AIM OF THE EXERCISE -
Please answer these short questions from the text on word embeddings below, marking the answers in the same way.
(a) What do word embeddings convert words into?
(b) Which library does the text say it is using?
(c) In what year was the Word2Vec algorithm developed, and by which company?

SOURCE EXTRACT -
=== Begin Enclosure ===

Word Embeddings: Teaching Machines the Meaning of Words

How does a computer understand that “king” and “queen” are related, or that “Paris” is to “France” what “Tokyo” is to “Japan”? The answer lies in word embeddings -- a technique that converts words into numerical vectors (lists of numbers) that capture their meaning. Words that appear in similar contexts end up with similar vectors, which means we can actually measure how related two concepts are. In this notebook, we will train our own simple embeddings and then explore a powerful pre-trained model to see this in action.

!pip install gensim

Setting Up: Word2Vec with Gensim¶

We are using the gensim library, one of the most popular Python packages for working with word embeddings. Gensim gives us access to the Word2Vec algorithm (developed by Google in 2013) as well as a collection of pre-trained embedding models. Think of it as your toolkit for turning words into numbers that actually mean something.

=== End Enclosure ===

EXTRACTED RECORDS -
=== Begin Enclosure ===

Computed values

| Crystal | Symmetry | System | Theory | Remark | Result |
|---|---|---|---|---|---|
| unsupported (112) nanosheet comprising 8 cationic layers of t-Hf0.5Zr0.5O2 (P42/nmc) | - | indexed using lattice parameters 3.6, 3.6 and 5.2 Å, alternating planes of hafnium and zirconium, uptake of 1 HF per 37 Å² cell on each face | PBEsol on r2SCAN+rVV10 geometries | not checked against measurements | energy of the uncleaved crystal above the bulk monoclinic phase (space group P21/c) 106.6 meV per cation |
| formation of RhH(Me-amd)(NH2)(CO) from Rh(Me-amd)(CO) and NH3 by gas-phase oxidative addition | - | Me-amd: N,N'-dimethylacetamidinate | ωB97M-V//ωB97X-D3(BJ) | this method missed its lab check on activation energies | enthalpy of the singlet transition state relative to the separated reactants at 298 K 9.6 kJ mol⁻¹ |
| pristine surface of amorphous InGaZnO4 | - | C atom (in CH3Zn; bonded to 3 H and Zn) of reacted ZnMe2 (split into CH3Zn (on O) and CH3 (on In)), adsorption density 0.86 nm⁻² | r2SCAN ΔSCF on r2SCAN+rVV10 geometries | its lab check passed, but had no case like this; one small patch, and a learned potential made the glass; other products may be lower | C 1s BE (vs. E_vac of the adsorbate-free surface, one-point calibration to experiment) 288.81 eV |
| orthorhombic Y3ReB7 | Cmcm | r²SCAN meta-GGA geometry, axes labelled b, c, a from longest to shortest | LAK | - | ballistic conductance per unit area across the (001) plane 0.169 ×10¹⁵ S/m²; ballistic conductance per unit area across the (100) plane 0.257 ×10¹⁵ S/m²; ballistic conductance per unit area across the (010) plane 0.169 ×10¹⁵ S/m²; ballistic conductance per unit area across the (110) plane 0.254 ×10¹⁵ S/m²; ballistic conductance per unit area across the (101) plane 0.250 ×10¹⁵ S/m²; ballistic conductance per unit area across the (011) plane 0.170 ×10¹⁵ S/m² |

=== End Enclosure ===

WRITTEN RESPONSE -
(a) Numerical vectors (lists of numbers) that capture their meaning.
(b) The gensim library.
(c) In 2013, by Google.